▶ [About this task]:
Collect all lines from the records below that include the word "OMat".

▶ [Records for this task]:
First-principles data

crystal & symmetry & system & lab value & theory & remark & cell volume per atom [Å³/atom] \\
\hline
ordered W₀.₈₇₅Mo₀.₁₂₅ & P-4m2, No. 115 & +3% uniaxial strain along [110] & - & GFN1-xTB (tight binding) & - & 17.9 \\
Ga₂V & P6₄22, No. 181 & - & - & DFT-PBE & - & 15.4 \\
scandium orthoaluminate & Imma, No. 74 & - & ScAlO3 (Pnma): volume = 9.30 Å³/atom (293 K, diffraction) & rigid-ion Morse (force field) & - & 9.8 \\
ordered Al₀.₂₅Ga₀.₇₅N & P3m1, No. 156 & - & - & DFT-PBEsol & - & 11.1 \\
BaPbHf2O6 & P4/mmm & - & - & DFT-r2SCAN & - & 14.2 \\
Sn2SiC & R3m & - & - & r2SCAN+rVV10 & - & 19.9 \\
CaH₈Mg₂Sr & P-3m1, No. 164 & - & - & DFT (LDA) & - & 15.4 \\
CdI2-type tin(IV) selenide & - & - & volume = 25.64 Å³/atom (diffraction) & PBE+D3(BJ) & - & 25.6 \\
AlC₄SiW₆ & P-6m2, No. 187 & -2% uniaxial strain along [1-100] & - & DFT-PBEsol & - & 12.0 \\
AlC₂Nb & P-6, No. 174 & - & - & PET-OMat-S (machine-learned potential) & - & 11.8 \\
barium hydride chloride & P6₃/mmc, No. 194 & - & BaHCl (P4/nmm): volume = 23.29 Å³/atom (diffraction) & DFT-PBE & - & 24.7 \\
PdTh & Pnma, No. 62 & +1% biaxial strain in the (001) plane & unstrained PdTh (Pnma): volume = 24.25 Å³/atom (diffraction) & DFT-r2SCAN & - & 24.5 \\
AgO₃W & Pm-3m, No. 221 & - & - & DFT-PBEsol & - & 11.8 \\
AsBIn₂Sb₂ & Pm, No. 6 & - & - & PET-MAD-S 1.6 (machine-learned potential) & - & 26.5 \\
ordered Ge₀.₂Si₀.₈ & R3m, No. 160 & +3% uniaxial strain along [0001] & - & DFT-PBEsol & - & 20.9 \\
BCOs & P-6m2, No. 187 & - & - & DFT-PBE & - & 9.4 \\
3R-molybdenum(IV) sulfide & - & - & volume = 17.61 Å³/atom (diffraction) & PET-OMat-S+D3(BJ) (machine-learned potential) & - & 17.5 \\
GeO₄Ti & I4₁md, No. 109 & - & - & rigid-ion Morse (force field) & - & 9.9 \\
WMo & R-3m & - & - & SevenNet-0 (machine-learned potential) & - & 16.3 \\
fluorite magnesium difluoride & Fm-3m, No. 225 & -1% uniaxial strain along [110] & unstrained MgF2 (P42/mnm): volume = 10.87 Å³/atom (diffraction) & vdW-DF-cx & - & 10.4 \\
Heusler Co₂MnTi & - & - & - & DFT-r2SCAN & doubtful & 12.5 \\
CoAgGaSb & Pmn21 & - & - & MACE-MPA-0 (machine-learned potential) & - & 17.9 \\
BaPtSn & P-6m2 & - & - & DFT-PBEsol & - & 28.7 \\
B₅Fe₃Os₉ & Amm2, No. 38 & - & - & DFT-PBE & - & 11.7 \\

▶ [Expected answer]:
AlC₂Nb & P-6, No. 174 & - & - & PET-OMat-S (machine-learned potential) & - & 11.8 \\
3R-molybdenum(IV) sulfide & - & - & volume = 17.61 Å³/atom (diffraction) & PET-OMat-S+D3(BJ) (machine-learned potential) & - & 17.5 \\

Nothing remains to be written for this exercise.